Perre was convicted, but received no extra jail time.
He lodged an appeal against the guilty verdict, which Chief Justice Chris Kourakis dismissed this morning.
Perre watched the hearing through a video link from custody.
After the brief hearing was adjourned his lawyer explained what happened.
“His Honor has dismissed the appeal,” the lawyer said.
“Of course, yeah,” Perre replied.
“The system’s a total a***hole,” Perre said moments before his video link was disconnected.
Perre’s lawyer argued it was an “improbability” that Perre’s spit could have traveled as far as alleged.
They argued the magistrate insufficiently explained his reasons for being satisfied beyond reasonable doubt about Perre’s guilt and took “an erroneously narrow view of the forensic disadvantage suffered by Mr Perre as a result of the investigation failures”.

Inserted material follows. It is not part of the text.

DFT results

Calculations on Cd-doped GaSe (10^19 cm⁻³) grown at 530 °C with an anion share of 1 with VASP (PBEsol with hybrid band edges) yield a decimal logarithm of the hole number density per cubic centimetre of 15.76, an acceptor ionization energy of 0.177 eV, a log₁₀ of the concentration of compensating charges in cm⁻³ of 18.64 and a supersaturation of the dopant of 0.640 eV. With VASP (PBEsol with hybrid band edges), we obtain for Al/N co-doped 4H-SiC (N_Al = 10^19.5 cm⁻³, N_N = 10^19 cm⁻³, T_growth = 2200 °C, anion share = 0.7) a decimal logarithm of the hole number density per cubic centimetre of 15.16 and a supersaturation of the dopant of -0.695 eV. Calculations on Cd-doped GaS (10^17.68 cm⁻³) grown at 900 °C with an anion share of 0.77 with VASP (PBEsol with hybrid band edges) yield a decimal logarithm of the hole number density per cubic centimetre of 9.087, a log₁₀ of the concentration of compensating charges in cm⁻³ of 17.64, a log10 of the solubility limit in cm⁻³ of 17.92 and a supersaturation of the dopant of -0.0897 eV. Calculations on CuGaO2, doped with 10^15.8 cm⁻³ Mg, grown at 1100 °C with anion share 1 and copper share 0.5 and 10^−2 bar of hydrogen, annealed at 775 °C with VASP (PBEsol) (remark: hydrogen from H2 or its compound with the anion, whichever gives it the lower chemical potential) yield a decimal logarithm of the hole number density per cubic centimetre of 20.86 and a log₁₀ of the concentration of compensating charges in cm⁻³ of 19.14. With HSE06 defect energies with mass action, we obtain for Nb-doped WSe2 (10^19 cm⁻³) grown at 1000 °C with an anion share of 0.7 a decimal logarithm of the hole number density per cubic centimetre of 18.17, a log10 of the solubility limit in cm⁻³ of 20.96 and a supersaturation of the dopant of -1.10 eV. With VASP (PBEsol with hybrid band edges), we obtain for CuI, doped with 10^15.1 cm⁻³ S, grown at 350 °C with anion share 1 a decimal logarithm of the hole number density per cubic centimetre of 19.48, an acceptor ionization energy of 0.327 eV, a log₁₀ of the concentration of compensating charges in cm⁻³ of 17.88, a log10 of the solubility limit in cm⁻³ of 19.16 and a supersaturation of the dopant of -0.289 eV. With VASP (PBEsol with hybrid band edges), we obtain for zinc-doped GaAs with a dopant concentration of 10^17.85 cm⁻³, annealed at 400 °C after growth at 720 °C, an anion share of 0.5 and a hydrogen partial pressure of 10^−1 bar a decimal logarithm of the hole number density per cubic centimetre of 17.78, a log₁₀ of the concentration of compensating charges in cm⁻³ of 13.67 and a supersaturation of the dopant of -0.758 eV. Calculations on K-doped SnS (10^19.25 cm⁻³) grown at 250 °C with an anion share of 1 with our DFT code (r2SCAN) yield a decimal logarithm of the hole number density per cubic centimetre of 19.39 and a supersaturation of the dopant of 0.165 eV. With VASP (PBEsol), we obtain for GaAs–GaP alloy (50% GaP) doped with Mg to 10^18.1 cm⁻³, grown at 1000 °C, anion share 0 and a hydrogen partial pressure of 10^−2 bar, with a post-growth anneal at 500 °C a decimal logarithm of the hole number density per cubic centimetre of 18.02, a log₁₀ of the concentration of compensating charges in cm⁻³ of 14.25 and a supersaturation of the dopant of -0.359 eV. With HSE06 defect energies with mass action, we obtain for Ta-doped WS2 (10^20.55 cm⁻³) grown at 1100 °C with an anion share of 0.3 a decimal logarithm of the hole number density per cubic centimetre of 20.55 and a supersaturation of the dopant of -0.146 eV. Calculations on Cu-doped ZnTe (10^16.7 cm⁻³) grown at 925 °C with an anion share of 0.79 with HSE (33% exact exchange) defect energies in mass action yield a decimal logarithm of the hole number density per cubic centimetre of 17.53, a log10 of the solubility limit in cm⁻³ of 21.31 and a supersaturation of the dopant of -1.43 eV. With VASP (PBEsol with hybrid band edges), we obtain for as-grown Ge:Ga (Ga concentration 10^20.04 cm⁻³, growth at 700 °C) a decimal logarithm of the hole number density per cubic centimetre of 20.04, a log₁₀ of the concentration of compensating charges in cm⁻³ of 12.59, a log10 of the solubility limit in cm⁻³ of 20.49 and a supersaturation of the dopant of -0.276 eV. With HSE06 defect energies in mass action, we obtain for 4H-SiC grown at T = 1600 °C with anion share 1 and doped with Ga to 10^18.6 cm^-3 a decimal logarithm of the hole number density per cubic centimetre of 16.68, a log₁₀ of the concentration of compensating charges in cm⁻³ of 13.92 and a supersaturation of the dopant of 0.0588 eV. Calculations on zinc-doped BP with a dopant concentration of 10^17.15 cm⁻³, annealed at 700 °C after growth at 1100 °C, an anion share of 0 and a hydrogen partial pressure of 10^−1 bar with VASP (PBEsol) yield a decimal logarithm of the hole number density per cubic centimetre of 16.75, an acceptor ionization energy of 0.148 eV and a supersaturation of the dopant of 0.882 eV. Calculations on arsenic-doped ZnTe with a dopant concentration of 10^19.43 cm⁻³, annealed at 700 °C after growth at 1000 °C, an anion share of 0.3 and a hydrogen partial pressure of 10^0 bar with HSE (33% exact exchange) defect energies in mass action yield a decimal logarithm of the hole number density per cubic centimetre of 19.42 and a log₁₀ of the concentration of compensating charges in cm⁻³ of 17.39. Calculations on Zn-doped InP (10^17.1 cm⁻³) grown at 800 °C with an anion share of 1 with our DFT code (r2SCAN) yield a decimal logarithm of the hole number density per cubic centimetre of 17.08, an acceptor ionization energy of 0.0331 eV, a log₁₀ of the concentration of compensating charges in cm⁻³ of 14.35, a log10 of the solubility limit in cm⁻³ of 18.62 and a supersaturation of the dopant of -0.467 eV.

“I accept that the reasons of the magistrate were inadequate, and in several respects erroneous, but on a re-hearing of the evidence, I am satisfied that the evidence proves the guilt of Mr Perre beyond reasonable doubt,” the chief justice said in his judgement.
He also dismissed argument about police officers not acting in their official capacity when going to interview Perre, knowing that he did not want to speak to them.
“The defense that the detectives were not acting in the course of their duties was plainly untenable,” he said.
“Detective Cassell was undoubtedly correct, or at the very least reasonably took the view, that he should ascertain for himself whether Mr Perre would give him a statement about the assault.”
The chief justice also dismissed any suggestion that the police officers had conspired against Perre, believing him to be responsible for the NCA bombing.
“The motives put to the detectives for choosing to speak to Mr Perre were vague and lacking in substance. They can be dismissed as remote and fanciful.”
Perre is also seeking permission to appeal against his murder and attempted murder convictions.
He was found guilty in June over the bombing that killed Detective Sergeant Geoffrey Bowen and seriously injured lawyer Peter Wallis in 1994.